Supplied passage »
----------------
Kristoffer Haugsbakk Dec. 3, 2024, 4:46 p.m. UTC | #1
On Tue, Dec 3, 2024, at 15:43, Karthik Nayak wrote:
> Range-diff against v9:
>  1:  d1fdd6996a !  1:  d6d571c58e packfile: add repository to struct 
> `packed_git`
>     @@ Commit message
>          on the global `the_repository` object in `packfile.c` by 
> simply using
>          repository information now readily available in the struct.
>     
>     -    We do need to consider that a pack file could be part of the 
> alternates
>     +    We do need to consider that a packfile could be part of the 
> alternates
>          of a repository, but considering that we only have one 
> repository struct
>     -    and also that we currently anyways use 'the_repository'. We 
> should be
>     +    and also that we currently anyways use 'the_repository', we 
> should be
>          OK with this change.
>     
>          We also modify `alloc_packed_git` to ensure that the 
> repository is added
>  2:  65c09858ce =  2:  fa69763468 packfile: use `repository` from 
> `packed_git` directly
>  3:  80632934d1 !  3:  c6acbece46 packfile: pass `repository` to static 
> function in the file
>     @@ Commit message
>          packfile: pass `repository` to static function in the file
>     
>          Some of the static functions in the `packfile.c` access global
>     -    variables, which can simply be avoiding by passing the `repository`
>     +    variables, which can simply be avoided by passing the `repository`
>          struct down to them. Let's do that.

Nice, thank you.
Junio C Hamano Dec. 3, 2024, 11:24 p.m. UTC | #2
"Kristoffer Haugsbakk" <kristofferhaugsbakk@fastmail.com> writes:

> Nice, thank you.

Yeah, together with a few responses from Toon and Patrick, this
topic seems to be very well done by now.  Let me mark it for 'next'.

Thanks, all.
----------------
Exercise objective »
In the mailing list thread about the packfile patches, which branch does Junio C Hamano say he will mark the topic for?

Collected material »
----------------
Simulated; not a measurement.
{"material": "MoRh", "space_group": "Pmma (51)", "method": "Plane-wave PAW DFT in our DFT code, on a perfect, fully ordered crystal, which may really be disordered, or stable only at another pressure or temperature. The main method, r²SCAN, relaxed it at 0 K within its space group, and searched its primitive cell for a lower electronic or magnetic state. Its Fermi surface is in r²SCAN, PBEsol, LAK (the meta-GGA of Lebeda, Aschebrock and Kümmel), HSE06 and r²SCAN with spin–orbit coupling, all from that structure and any moments, with no further search. Spin–orbit coupling is left out unless it's named. The interpolated bands were cut into sheets at a row of energies, for a thermal mean at 295 K, and Chambers's formula was summed over the electrons' semiclassical orbits on them, without magnetic breakdown. Except in any section on phonons, the scattering isn't calculated. Every state is assumed to have either the same mean free path λ or the same relaxation time, whose size then cancels from the weak-field Hall coefficient. In r²SCAN with spin–orbit coupling the sheets are the program's coarser ones, since the run with the usual ones failed.", "definitions": "The Hall tensor R is that of E = (R B) × J, and is negative for electrons. Its mean is a third of its trace. The Hall density is 1/|eR|, from that mean, and counts the carriers only for a single round pocket. ρλ is the resistivity times an equal path, and its mean is that of the mean conductivity. The Hall mobility is the size of the mean R over the mean resistivity, so in an anisotropic metal it mixes directions. It's left out where the anisotropy is extreme, or puts it above the mobility for every choice of axes. The ballistic conductance is per area of the named plane. x lies along a, y in the plane of a and b, and z at right angles to both.", "tests": "Our tests, as shares of a Hall tensor's largest component (or of 0.5e-10 m³/C, if that is more), for assumed scattering: in the main method, finer meshes and sheets moved 4,153 metals' tensors at 0 K by a median 0.2%, nine in ten by 1% or less, and the worst by 56%. Coarser sheets, which stand in where the usual ones fail, moved about 60 mostly small cells' at 295 K by a median of under 1% (the larger ones' by under 2%), and by up to 13%, but for 145% in the most anisotropic. In PBEsol, VASP with BoltzTraP2 repeated 128 cells of up to 8 atoms within a median 3% for equal paths and 5% for equal times, though a tenth were over about 20% off, and the worst 74%. The finer settings moved the mean transverse magnetoresistance at 100 T nm by a median 0.3% of itself and up to 10%, and the coarser ones by up to 7%, where it's over 0.001%. HSE06's k-mesh is twice as coarse as the others', and neither it nor the phonons' meshes were tested.", "lab_check": "Our Hall coefficients missed their lab check, which was fixed beforehand for equal paths. In 15 nonmagnetic compounds at room temperature, two of them silicides and none an aluminide, the main method's differed from the measured ones by a median 61%, with one sign wrong, and 5 of 14 elements' signs were wrong too. For equal times the compounds' differed by 56%, with no sign wrong. With the phonons' own scattering they differed by 39%, with no sign wrong, in the 14 that gave a value. Most of the measurements are of films or were read off figures, and three doubtful ones were left out. Other studies of three of our worst misses, which we looked for only afterwards, differ from those used by up to tenfold and lie nearer to ours, so these figures may overstate our errors up to twofold.", "series": ["Crystals in Pmma with 2 Mo and 2 X in the primitive cell: Hall coefficients"], "doubts": ["Some of these results are doubtful; see the notes after them."], "with_the_phonons'_scattering": {"method": "The linearised Boltzmann equation was solved at 295 K, at each functional's own 0 K lattice and without spin–orbit coupling, with harmonic phonons and their couplings from density-functional perturbation theory. It leaves out thermal expansion, anharmonicity, defects and all other scattering. The mean free path is ρλ over the resistivity, averaged over three axes.", "by_method": {"PBEsol": {"Hall_coefficient_1e-10_m3_C": {"field along a": 2.21, "field along b": 3.29, "field along c": 1.56, "mean": 2.36}, "resistivity_uohm_cm": {"along a": 11.4, "along b": 9.56, "along c": 11.2, "mean": 10.6}, "mean_free_path_nm": 5.99, "Hall_mobility_cm2_V_s": 22.0, "cell_lengths_A": [4.384, 2.722, 4.777]}, "RPBE": {"Hall_coefficient_1e-10_m3_C": {"field along a": 2.42, "field along b": 3.52, "field along c": 1.68, "mean": 2.54}, "resistivity_uohm_cm": {"along a": 14.5, "along b": 11.9, "along c": 13.6, "mean": 13.2}, "mean_free_path_nm": 4.98, "Hall_mobility_cm2_V_s": 19.0, "cell_lengths_A": [4.451, 2.767, 4.86]}}, "no_result": {"r²SCAN": "Its harmonic phonons have imaginary modes, of up to 0.8i meV, beside which the scattering has no converged value."}, "the_resistivity's_lab_check": "This method missed its lab check. At room temperature the main method differed from the measured phonon-limited resistivities of 9 compounds by a factor of 1.7 on average. Studies of one compound can differ by 70%. It differed from 16 less certain values, most of which include defects' resistance, by a factor of 1.9 on average (15 too low)."}, "Hall_coefficient_at_295_K_for_assumed_scattering_1e-10_m3_C": {"r²SCAN": {"equal_mean_free_paths": {"field along a": 1.75, "field along b": 1.82, "field along c": 0.648, "mean": 1.41}, "equal_relaxation_times": {"field along a": 1.79, "field along b": 2.47, "field along c": 0.918, "mean": 1.73}}, "PBEsol": {"equal_mean_free_paths": {"field along a": 1.76, "field along b": 1.91, "field along c": 0.701, "mean": 1.46}, "equal_relaxation_times": {"field along a": 1.82, "field along b": 2.58, "field along c": 0.979, "mean": 1.79}}, "LAK": {"equal_mean_free_paths": {"field along a": 1.75, "field along b": 1.7, "field along c": 0.581, "mean": 1.34}, "equal_relaxation_times": {"field along a": 1.78, "field along b": 2.31, "field along c": 0.844, "mean": 1.64}}, "HSE06": {"equal_mean_free_paths": {"field along a": 1.76, "field along b": 1.72, "field along c": 0.609, "mean": 1.36}, "equal_relaxation_times": {"field along a": 1.73, "field along b": 2.36, "field along c": 0.87, "mean": 1.65}}, "r²SCAN with spin–orbit coupling": {"equal_mean_free_paths": {"field along a": 1.74, "field along b": 2.0, "field along c": 0.633, "mean": 1.46}, "equal_relaxation_times": {"field along a": 1.8, "field along b": 2.65, "field along c": 0.932, "mean": 1.79}}}, "its_mean_for_equal_paths": {"sign": "All 5 methods with a value have it positive, though they share that assumption.", "range_across_methods_1e-10_m3_C": 0.12, "as_percent_of_their_mean_size": 8.5}, "from_that_mean": {"r²SCAN": {"sign": "as of holes", "Hall_density_1e22_per_cm3": 4.44, "Hall_density_per_atom": 0.642, "Hall_mobility_for_each_nm_of_path_cm2_V_s": 2.22}, "PBEsol": {"sign": "as of holes", "Hall_density_1e22_per_cm3": 4.28, "Hall_density_per_atom": 0.62, "Hall_mobility_for_each_nm_of_path_cm2_V_s": 2.28}, "LAK": {"sign": "as of holes", "Hall_density_1e22_per_cm3": 4.64, "Hall_density_per_atom": 0.672, "Hall_mobility_for_each_nm_of_path_cm2_V_s": 2.14}, "HSE06": {"sign": "as of holes", "Hall_density_1e22_per_cm3": 4.57, "Hall_density_per_atom": 0.662, "Hall_mobility_for_each_nm_of_path_cm2_V_s": 2.14}, "r²SCAN with spin–orbit coupling": {"sign": "as of holes", "Hall_density_1e22_per_cm3": 4.28, "Hall_density_per_atom": 0.621, "Hall_mobility_for_each_nm_of_path_cm2_V_s": 2.25}}, "by_band_in_r²SCAN_for_equal_paths": {"about": "The bands near the Fermi level, upwards in energy, but for those with next to no part. Two that a screw axis sticks together on a face of the zone count as one.", "bands": [{"percent_of_the_conductivity": 5.4, "part_of_the_mean_Hall_coefficient_1e-10_m3_C": 0.29}, {"percent_of_the_conductivity": 21.8, "part_of_the_mean_Hall_coefficient_1e-10_m3_C": 0.573}, {"percent_of_the_conductivity": 58.2, "part_of_the_mean_Hall_coefficient_1e-10_m3_C": 0.76}, {"percent_of_the_conductivity": 14.6, "part_of_the_mean_Hall_coefficient_1e-10_m3_C": -0.216}]}, "magnetoresistance": {"about": "The rise of the resistivity in a field, in % and to no finer than 0.001, for equal paths. It depends only on the field times the path. A mean is over fields and currents along x, y and z. These values have no lab check.", "transverse_mean": {"r²SCAN": {"100 T nm": 0.88, "1000 T nm": 21.0}, "PBEsol": {"100 T nm": 0.87, "1000 T nm": 21.0}, "LAK": {"100 T nm": 0.87, "1000 T nm": 20.0}, "HSE06": {"100 T nm": 0.81, "1000 T nm": 19.0}, "r²SCAN with spin–orbit coupling": {"100 T nm": 1.2, "1000 T nm": 26.0}}, "longitudinal_mean": {"r²SCAN": {"100 T nm": 0.28, "1000 T nm": 5.3}, "PBEsol": {"100 T nm": 0.27, "1000 T nm": 5.1}, "LAK": {"100 T nm": 0.29, "1000 T nm": 5.4}, "HSE06": {"100 T nm": 0.26, "1000 T nm": 5.0}, "r²SCAN with spin–orbit coupling": {"100 T nm": 0.23, "1000 T nm": 4.6}}, "in_r²SCAN_at_100_T_nm": {"field along x": {"current along x": 0.41, "current along y": 0.28, "current along z": 0.57}, "field along y": {"current along x": 1.6, "current along y": 0.16, "current along z": 0.51}, "field along z": {"current along x": 1.7, "current along y": 0.66, "current along z": 0.27}}}, "Fermi_surface": {"r²SCAN": {"rho_lambda_1e-16_ohm_m2": {"along a": 6.66, "along b": 5.27, "along c": 7.48, "mean": 6.33}, "mean_speed_1e5_m_s": 6.36, "ballistic_conductance_1e15_S_m2": {"(001)": 0.963, "(100)": 1.08, "(010)": 1.28, "(110)": 1.3, "(101)": 1.1, "(011)": 1.24, "(111)": 1.26}}, "PBEsol": {"rho_lambda_1e-16_ohm_m2": {"along a": 6.58, "along b": 5.35, "along c": 7.68, "mean": 6.39}, "mean_speed_1e5_m_s": 6.13, "ballistic_conductance_1e15_S_m2": {"(001)": 0.943, "(100)": 1.08, "(010)": 1.26, "(110)": 1.29, "(101)": 1.1, "(011)": 1.22, "(111)": 1.25}}, "LAK": {"rho_lambda_1e-16_ohm_m2": {"along a": 6.79, "along b": 5.21, "along c": 7.18, "mean": 6.27}, "mean_speed_1e5_m_s": 6.37, "ballistic_conductance_1e15_S_m2": {"(001)": 0.993, "(100)": 1.07, "(010)": 1.29, "(110)": 1.3, "(101)": 1.11, "(011)": 1.26, "(111)": 1.27}}, "HSE06": {"rho_lambda_1e-16_ohm_m2": {"along a": 6.9, "along b": 5.21, "along c": 7.48, "mean": 6.38}, "mean_speed_1e5_m_s": 7.47, "ballistic_conductance_1e15_S_m2": {"(001)": 0.958, "(100)": 1.06, "(010)": 1.28, "(110)": 1.29, "(101)": 1.08, "(011)": 1.25, "(111)": 1.26}}, "r²SCAN with spin–orbit coupling": {"rho_lambda_1e-16_ohm_m2": {"along a": 7.08, "along b": 5.27, "along c": 7.5, "mean": 6.46}, "mean_speed_1e5_m_s": 6.23, "ballistic_conductance_1e15_S_m2": {"(001)": 0.959, "(100)": 1.03, "(010)": 1.27, "(110)": 1.27, "(101)": 1.07, "(011)": 1.23, "(111)": 1.24}}}, "at_0_K": {"Hall_coefficient_1e-10_m3_C": {"r²SCAN": {"equal_mean_free_paths": {"field along a": 1.76, "field along b": 1.79, "field along c": 0.643, "mean": 1.4}, "equal_relaxation_times": {"field along a": 1.79, "field along b": 2.48, "field along c": 0.912, "mean": 1.73}}}, "largest_change_of_a_component_with_finer_meshes_and_sheets_in_r²SCAN": {"equal_mean_free_paths": {"1e-10_m3_C": 0.002, "percent_of_the_largest_component": 0.1}, "equal_relaxation_times": {"1e-10_m3_C": 0.002, "percent_of_the_largest_component": 0.1}}}, "copper_calculated_likewise": {"Hall_coefficient_at_295_K_1e-10_m3_C": {"with_the_phonons'_scattering": {"r²SCAN": -0.399, "PBEsol": -0.389, "RPBE": -0.477}, "equal_mean_free_paths": {"r²SCAN": -0.357, "PBEsol": -0.358, "LAK": -0.35, "HSE06": -0.375}, "equal_relaxation_times": {"r²SCAN": -0.452, "PBEsol": -0.453, "LAK": -0.444, "HSE06": -0.472}}, "transverse_magnetoresistance_at_100_T_nm_percent": {"r²SCAN": 0.027, "PBEsol": 0.027, "LAK": 0.027, "HSE06": 0.028}}, "structure_in_r²SCAN": {"conventional_cell": {"lengths_A": [4.4046, 2.7348, 4.809], "angles_deg": [90.0, 90.0, 90.0]}, "primitive_vectors_A": [[4.4046, 0.0, 0.0], [0.0, 2.7348, 0.0], [0.0, 0.0, 4.809]], "fractional_sites": [["Mo", 0.25, 0.0, 0.1709], ["Mo", 0.75, 0.0, 0.8291], ["Rh", 0.25, 0.5, 0.6738], ["Rh", 0.75, 0.5, 0.3262]]}, "notes_on_the_results": {"doubts": ["In HSE06 the program warned of a possible lower state, with a gap or unpaired spins, though true metals can get that warning too. None was searched for.", "Its lattice has imaginary harmonic phonons at 295 K in r²SCAN, of up to 0.8i meV. Whether the real crystal keeps this structure wasn't calculated. In r²SCAN the program warned that its phonons hadn't converged with their meshes."]}, "run_times": ["r²SCAN relaxation of the crystal, with a search for lower electronic states, in our DFT code (4 atoms): 49 s on 32 vCPUs (AMD EPYC).", "r²SCAN Fermi sheets at 295 K, with their orbits in a magnetic field, in our DFT code (4 atoms): 226 s on 16 vCPUs (AMD EPYC).", "r²SCAN Fermi sheets at 0 K, with their orbits in a magnetic field, in our DFT code, 2 runs (4 atoms): 13 to 33 s each on 16 vCPUs (AMD EPYC 9R45).", "PBEsol Fermi sheets at 295 K, with their orbits in a magnetic field, in our DFT code (4 atoms): 133 s on 16 vCPUs (AMD EPYC).", "LAK Fermi sheets at 295 K, with their orbits in a magnetic field, in our DFT code (4 atoms): 129 s on 16 vCPUs (AMD EPYC 9R45).", "HSE06 Fermi sheets at 295 K, with their orbits in a magnetic field, in our DFT code (4 atoms): 162 s on 16 vCPUs (AMD EPYC).", "r²SCAN with spin–orbit coupling Fermi sheets at 295 K, with their orbits in a magnetic field, in our DFT code, 2 runs (4 atoms): 37 to 80 s each on 16 vCPUs (AMD EPYC, AMD EPYC 9R45).", "r²SCAN phonons and their Hall coefficient, in our DFT code (4 atoms): 484 s on 32 vCPUs (AMD EPYC).", "PBEsol relaxation of the crystal, with a search for lower electronic states, in our DFT code (4 atoms): 76 s on 32 vCPUs (Intel Xeon).", "PBEsol phonons and their Hall coefficient, in our DFT code (4 atoms): 657 s on 32 vCPUs (Intel Xeon).", "RPBE relaxation of the crystal, with a search for lower electronic states, in our DFT code (4 atoms): 36 s on 32 vCPUs (AMD EPYC).", "RPBE phonons and their Hall coefficient, in our DFT code (4 atoms): 472 s on 32 vCPUs (Intel Xeon)."]}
----------------
Task output »
'next'